Washington, DC  20549
 
FORM 8-K
 
CURRENT REPORT
 
Pursuant to Section 13 or 15(d) of the Securities Exchange Act of 1934
 
Date of Report (Date of earliest event reported)              October 10, 2016
 
HENNESSY ADVISORS, INC.
 
(Exact name of registrant as specified in its charter)
 
California
000-49872
68-0176227
(State or other jurisdiction
of incorporation)
(Commission
File Number)
(IRS Employer
Identification No.)
     
7250 Redwood Blvd., Suite 200
              Novato, California              
94945
(Address of principal executive offices)
(Zip Code)

Registrant's telephone number including area code:       (415) 899-1555
 
Not Applicable
(Former name or former address, if changed since last report)
 
Check the appropriate box below if the Form 8-K filing is intended to simultaneously satisfy the filing obligation of the registrant under any of the following provisions:
 
£ Written communications pursuant to Rule 425 under the Securities Act (17 CFR 230.425)
 
£ Soliciting material pursuant to Rule 14a-12 under the Exchange Act (17 CFR 240.14a‑12)
 
£ Pre-commencement communications pursuant to Rule 14d-2(b) under the Exchange Act (17 CFR 240.14d-2(b))
 
£ Pre-commencement communications pursuant to Rule 13e-4(c) under the Exchange Act (17 CFR 240.13e-4(c))
 

 

Item 5.02. Departure of Directors or Certain Officers; Election of Directors; Appointment of Certain Officers; Compensatory Arrangements of Certain Officers

On October 10, 2016, Hennessy Advisors, Inc. (the “Company”) entered into a Third Amended and Restated Employment Agreement (the “Employment Agreement”) with Neil J. Hennessy in connection with his service as the chairman of the board of directors and chief executive officer of the Company and as chief investment officer and portfolio manager for the mutual funds managed by the Company.  The Employment Agreement amends and restates the Employment Agreement dated as of May 2, 2001, between Hennessy Advisors and Mr. Hennessy, as subsequently amended by Amendment No. 1, dated August 28, 2006, Amendment No. 2, dated December 18, 2008, Amendment No. 3, dated September 3, 2009, the Amended and Restated Employment Agreement, dated October 8, 2012, and the Second Amended and Restated Employment Agreement, dated February 21, 2014.
 
The Employment Agreement, as so amended and restated, made the following changes:
 
· Updated the Employment Agreement to reflect the approval of Mr. Hennessy’s bonus arrangements by the Company’s shareholders in 2014.
 
· Added a requirement that Mr. Hennessy provide 30 days’ advance notice to the Company prior to resigning without “good reason” (as defined in the Employment Agreement).
 
· Provided that, upon a termination of employment by the Company without “cause” (as defined in the Employment Agreement) or by Mr. Hennessy for “good reason,” he will receive a severance payment equal to the sum of (i) (A) one year’s full base salary and an average bonus multiplied by (B) two and (ii) a pro‑rated quarterly bonus for the quarter in which Mr. Hennessy’s employment is terminated.  He will also receive payment of any previously earned and deferred quarterly bonus following the end of the year in which his employment terminates.

* * *

_Problem description_:
According to the Hennessy Advisors report, how much advance notice must Mr. Hennessy give the Company before resigning without “good reason”? Please answer in a few words.

_Input data_:
* * *

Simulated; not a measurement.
{"formula": "Ni5AlP2", "space_group": "Immm", "property": "electric field gradients and quadrupole couplings", "method": {"name": "r²SCAN", "program": "our DFT code", "known_error": "In our tests on 74 crystals, 83 quadrupole couplings of various elements lay typically 10% from the measured ones, and within 25% four times in five, though small ones can be far off."}, "notes": ["The gradients are for atoms at rest. Vzz is the tensor's principal value of largest size. A coupling is the size of eQVzz/h, for the isotope's tabulated quadrupole moment Q (Stone, IAEA, INDC(NDS)-0833, 2021). A site's number counts its element's sites in the structure's order."], "caution": "Some of these results are doubtful; see the notes after them.", "structure": {"cell": {"a": 3.505, "b": 5.044, "c": 10.618}, "sites": [["Ni", "2a", 0, 0, 0], ["Ni", "8l", 0, 0.2522, 0.3722], ["Al", "2d", 0.5, 0, 0.5], ["P", "4i", 0, 0, 0.2051]], "relaxed_in": "r²SCAN", "starting_structure": "a calculated one from the Alexandria database"}, "values": {"sites": {"Ni1": {"Vzz_1e21_V_per_m2": 4.03, "asymmetry": 0.98, "isotope": "61Ni", "quadrupole_coupling_size_MHz": 15.8, "highest_NQR_line_MHz": 9.06}, "Ni2": {"Vzz_1e21_V_per_m2": -1.8, "asymmetry": 0.39, "isotope": "61Ni", "quadrupole_coupling_size_MHz": 7.06, "highest_NQR_line_MHz": 3.62}, "Al": {"Vzz_1e21_V_per_m2": 2.32, "asymmetry": 0.02, "Vzz_axis": "along c", "isotope": "27Al", "quadrupole_coupling_size_MHz": 8.21, "highest_NQR_line_MHz": 2.46}, "P": {"Vzz_1e21_V_per_m2": -4.72, "asymmetry": 0.13}}}, "ground_state": {"method": "r²SCAN", "program": "our DFT code", "energy_above_hull_meV_per_atom": 82, "magnetic_order": "none"}, "notes_on_the_results": {"notes": ["By Löwdin's projections, Al's p orbital along the axis of Vzz holds 0.69 electrons, and the two across it 0.86 each on average. These counts move charge from anions to cations, so they compare only between sites with like neighbours, and to about 0.03 electron. In our tests an imbalance of under 0.2 electron followed the gradient poorly.", "The gradient at Ni1 and Ni2 is less sure than the known error says. In our repeats of gradients over 0.3 × 10²¹ V/m² that passed our other checks, our DFT code's and VASP's sizes differed by over a quarter at 17 of 48 sites of Ni and 12 of 44 of Ir, against 4% of all others.", "At Ni1, Ni2 and P, a coarser mesh of k-points may change the gradient by up to a quarter, or by 0.04 × 10²¹ V/m² where it is small.", "Where the asymmetry is near 1, Vzz's sign and axis say little."]}, "run_times": {"this_property": ["Our DFT code, r²SCAN single point with electric field gradients, 2 runs (8 atoms): 17 s (1,944 k-points) and 20 s (4,096 k-points) on 16 vCPUs.", "Our DFT code, r²SCAN single point (8 atoms, 960 k-points): 38 s on 4 vCPUs (Intel Xeon).", "Together these used 12 vCPU-minutes."]}}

* * *

_Task answer_:
30 days’ advance notice